A liberal with a different colour. Some countries are not mature, global capitalism, uneven development, imperialism, etc. have nothing to do with the plights of these countries. Thus, Robert Kaplan in this article echoes what some of my white Western students once said: “a benevolent dictator is a good thing for countries the Middle East and Africa,” or what a Canadian suggested when she said “we should stop talking about democracy in those countries.”

What those students and Kaplan have in mind when they speak about ‘democracy’ is ‘democracy’ within capitalist social property relations. Capitalism for them is not the fundamental determiner and the fundamental problem. 

Some countries are just unfit or ‘we’ – major Western regimes, corporations, international financial institutions, colonial and neocolonial powers - have not played any role in the predicaments of those countries. Furthermore, the arrogant ignores that the historical processes of Western Europe,  industrialisation and advanced capitalism was rife with conflicts, revolution, social struggle and wars. 

Kaplan is selective. He gives Singapore as an example - not a major capitalist country. He does not mention South Korea, for example, and the brutality of its regime in the 1960s when it embarked on industrialisation. He does not mention what wealthy Saudi Arabia can afford Tunisia or Jordan or Yemen cannot. Caplan fails to see contradictions and capitalist pressures. Saudi Arabia, for instance, is trying to rely less on oil and move to a diversified economy. In the process ‘Chinese walls’ are battered and “all that is sacred is profaned.” One has only to look at how the monarchy has been destroying sacred sites and creating Las Vegases.

Caplan would not acknowledge the wide spread fallacy of the culture argument according to which the Middle Eastern region is immune to change because of ‘Islam’ and traditions. 

But for a defender of the existing global order, the solution is not empowering social movements, workers struggles, women’s struggle, etc. for a revolutionary change, but to propose that ‘relatively enlightened democrats’ are the solution. Kaplan in fact does not fundamentally differ from Biden. While he sees the ‘enlightened’ dictators as the solution, Biden embraces them.
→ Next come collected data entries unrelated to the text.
Relaxed surfaces of ScAlNi (Cmcm)

Miller indices refer to the conventional cell with roughly a = 5.1 Å, b = 8.7 Å, c = 8.2 Å. A slab's termination, or an adsorbate's site, needn't be the most stable one. Unless it was free, the lattice is the bulk crystal's, which may come from another functional.

A (010) slab (12 Al, 12 Ni and 12 Sc atoms), relaxed in r2SCAN:
36
Lattice="5.1453 0 0 0 8.2588 0 0 0 26.7509" pbc="T T F"
Al 0 2.065 7.371
Sc 2.573 0.418 7.623
Sc 2.573 3.711 7.623
Ni 1.343 6.194 8.598
Ni 3.803 6.194 8.598
Al 0 0.001 9.005
Al 0 4.128 9.005
Ni 1.305 2.065 9.624
Ni 3.84 2.065 9.624
Sc 2.573 4.668 10.433
Sc 2.573 7.72 10.433
Al 0 6.194 10.707
Al 2.573 2.065 11.745
Sc 0 0.559 11.96
Sc 0 3.57 11.96
Ni 1.289 6.194 12.735
Ni 3.856 6.194 12.735
Al 2.573 0 13.375
Al 2.573 4.129 13.375
Ni 1.289 2.065 14.016
Ni 3.856 2.065 14.016
Sc 0 4.689 14.791
Sc 0 7.7 14.791
Al 2.573 6.194 15.005
Al 0 2.065 16.044
Sc 2.573 0.539 16.318
Sc 2.573 3.591 16.318
Ni 1.305 6.194 17.127
Ni 3.84 6.194 17.127
Al 0 4.13 17.746
Al 0 8.258 17.746
Ni 1.343 2.065 18.152
Ni 3.803 2.065 18.152
Sc 2.573 4.548 19.128
Sc 2.573 7.841 19.128
Al 0 6.194 19.38

A (001) slab (16 Al, 16 Ni and 16 Sc atoms), relaxed in r2SCAN:
48
Lattice="5.1453 0 0 0 8.6685 0 0 0 31.4176" pbc="T T F"
Sc 0 4.37 7.82
Sc 2.573 0.456 7.929
Al 0 7.397 7.851
Al 2.573 5.854 9.175
Al 0 1.483 9.254
Ni 1.34 3.571 9.64
Ni 3.805 3.571 9.64
Ni 1.328 7.989 9.79
Ni 3.817 7.989 9.79
Sc 0 5.785 10.77
Sc 2.573 1.443 10.922
Al 2.573 4.434 11.591
Al 0 0.09 11.679
Sc 0 3.009 12.058
Sc 2.573 7.258 12.15
Al 2.573 2.738 13.611
Ni 1.279 5.002 13.637
Ni 3.866 5.002 13.637
Al 0 7.051 13.637
Ni 1.294 0.68 13.702
Ni 3.851 0.68 13.702
Sc 0 2.901 15.114
Sc 2.573 7.288 15.156
Al 2.573 4.349 15.679
Al 0 8.654 15.739
Sc 2.573 1.434 16.304
Sc 0 5.715 16.262
Ni 1.279 3.654 17.716
Ni 3.867 3.654 17.716
Al 0 1.596 17.807
Al 2.573 5.952 17.781
Ni 1.293 8 17.78
Ni 3.852 8 17.78
Sc 0 5.745 19.268
Sc 2.573 1.325 19.36
Al 2.573 4.244 19.739
Al 0 8.568 19.826
Sc 0 2.892 20.496
Sc 2.573 7.218 20.648
Ni 1.244 5.013 21.628
Ni 3.901 5.013 21.628
Ni 1.232 0.763 21.777
Ni 3.913 0.763 21.777
Al 2.573 2.852 22.164
Al 0 7.149 22.242
Sc 0 3.878 23.488
Al 2.573 5.606 23.567
Sc 2.573 8.633 23.597

A (110) slab (12 Al, 12 Ni and 12 Sc atoms), relaxed in r2SCAN:
36
Lattice="5.0403 0 0 0 8.2588 0 0 0 26.7368" pbc="T T F"
Sc 2.575 4.64 7.45
Sc 2.575 7.748 7.45
Ni 4.795 6.194 7.648
Al 1.279 2.065 8.106
Ni 3.655 2.065 8.405
Al 5.036 0.011 8.917
Al 5.036 4.118 8.917
Ni 1.247 6.194 9.656
Al 3.642 6.194 9.763
Sc 2.51 0.549 10.408
Ni 0.09 2.065 10.428
Sc 2.51 3.58 10.408
Sc 0.107 4.677 11.864
Ni 2.548 6.194 11.915
Sc 0.107 7.711 11.864
Ni 1.384 2.065 12.625
Al 3.987 2.065 12.562
Al 2.626 0 13.368
Al 2.626 4.129 13.368
Ni 3.868 6.194 14.111
Al 1.266 6.194 14.175
Ni 2.705 2.065 14.821
Sc 0.105 0.548 14.872
Sc 0.105 3.582 14.872
Sc 2.742 4.678 16.329
Ni 0.123 6.194 16.309
Sc 2.742 7.71 16.329
Al 1.611 2.065 16.974
Ni 4.006 2.065 17.081
Al 0.216 4.141 17.82
Al 0.216 8.247 17.82
Ni 1.598 6.194 18.332
Al 3.974 6.194 18.631
Ni 0.457 2.065 19.088
Sc 2.678 0.511 19.286
Sc 2.678 3.618 19.286

A (112) slab (16 Al, 16 Ni and 16 Sc atoms), relaxed in r2SCAN:
48
Lattice="5.0403 0 0 -0.2123 12.1044 0 0 0 26.7953" pbc="T T F"
Sc 2.648 1.056 7.72
Al 3.454 10.132 7.883
Sc -0.012 7.676 8.239
Ni 0.987 10.225 8.196
Ni 2.485 3.687 8.758
Al 2.521 6.09 8.763
Al 0.009 0.04 8.921
Sc -0.077 4.485 9.331
Ni 2.387 8.528 9.38
Ni 3.78 1.924 9.916
Al 1.309 1.976 9.933
Sc 2.316 11.4 10.256
Sc -0.109 9.594 10.49
Al 1.063 6.842 10.843
Ni 3.682 6.923 10.874
Sc 2.54 4.342 11.261
Ni 0.086 0.365 11.439
Al 0.004 2.871 11.919
Al 2.424 8.851 11.873
Ni -0.059 5.332 12.408
Sc 2.54 1.36 12.517
Al 3.775 10.85 12.838
Ni 1.171 10.799 12.874
Sc -0.093 8.127 13.289
Sc 2.507 6.378 13.506
Ni 1.243 3.706 13.921
Al 3.679 3.655 13.957
Sc 0.086 1.041 14.278
Ni 2.473 9.173 14.387
Al -0.01 5.654 14.922
Al 2.41 11.633 14.876
Ni 2.54 2.035 15.356
Sc -0.126 10.163 15.534
Ni 3.772 7.581 15.922
Al 1.351 7.663 15.952
Sc 2.523 4.911 16.305
Sc 0.098 3.105 16.539
Al 1.318 0.424 16.863
Ni 3.887 0.477 16.88
Ni 0.027 5.976 17.415
Sc 2.491 10.02 17.464
Al 2.618 2.361 17.874
Al -0.107 8.414 18.033
Ni -0.072 10.818 18.037
Ni 1.427 4.28 18.599
Sc 2.426 6.828 18.556
Al 4.001 4.372 18.912
Sc -0.022 1.344 19.075

A (011) slab (16 Al, 16 Ni and 16 Sc atoms), relaxed in r2SCAN:
48
Lattice="5.1453 0 0 0 11.9729 0 0 0 26.6036" pbc="T T F"
Sc 0 0.939 7.627
Sc 2.573 7.785 8.254
Ni 1.303 10.533 8.265
Ni 3.842 10.533 8.265
Al 0 3.633 8.381
Al 0 6.206 8.746
Al 2.573 0.503 8.826
Al 0 8.764 9.169
Sc 2.573 4.677 9.332
Ni 1.261 2.239 9.908
Ni 3.884 2.239 9.908
Sc 0 11.587 10.271
Sc 2.573 9.773 10.436
Ni 1.294 7.197 10.686
Ni 3.852 7.197 10.686
Sc 0 4.588 11.183
Al 2.573 0.579 11.457
Al 0 9.058 11.825
Al 2.573 3.162 11.856
Al 2.573 5.752 12.164
Sc 0 1.816 12.363
Ni 1.293 10.993 12.847
Ni 3.852 10.993 12.847
Sc 2.573 8.511 13.171
Sc 0 6.6 13.433
Ni 1.28 4.118 13.757
Ni 3.866 4.118 13.757
Sc 2.573 1.322 14.241
Al 0 9.359 14.439
Al 0 11.949 14.747
Al 2.573 6.053 14.778
Al 0 2.559 15.147
Sc 2.573 10.523 15.42
Ni 1.279 7.914 15.918
Ni 3.866 7.914 15.918
Sc 0 5.338 16.168
Sc 2.573 3.524 16.332
Ni 1.312 0.899 16.695
Ni 3.834 0.899 16.695
Sc 0 10.434 17.271
Al 2.573 6.347 17.435
Al 0 2.635 17.777
Al 2.573 8.905 17.858
Al 2.573 11.478 18.223
Ni 1.27 4.578 18.339
Ni 3.876 4.578 18.339
Sc 0 7.326 18.35
Sc 2.573 2.199 18.976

No wonder. For decades autocrats have served the major imperialist powers well, why should we live without them and have ‘democracy’?

In Klām Illil, perhaps the most famous Tunisian play, one of the actors sarcastically said: “Elections? It’s not for us; it’s not in our customs; it doesn’t suit us.” 

An arrogant mind does not see that pregnancy takes a while. Positive social change takes longer with a few complications. For instance, an arrogant Western-centred mind does not see the concrete daily struggle of different human agencies on the ground in the MENA region since 2011. They do not see neither the achievements – however modest and weak they are – nor the potentialities in them. Such a mind wants ‘change’ to come from above, not won by real struggle and setbacks.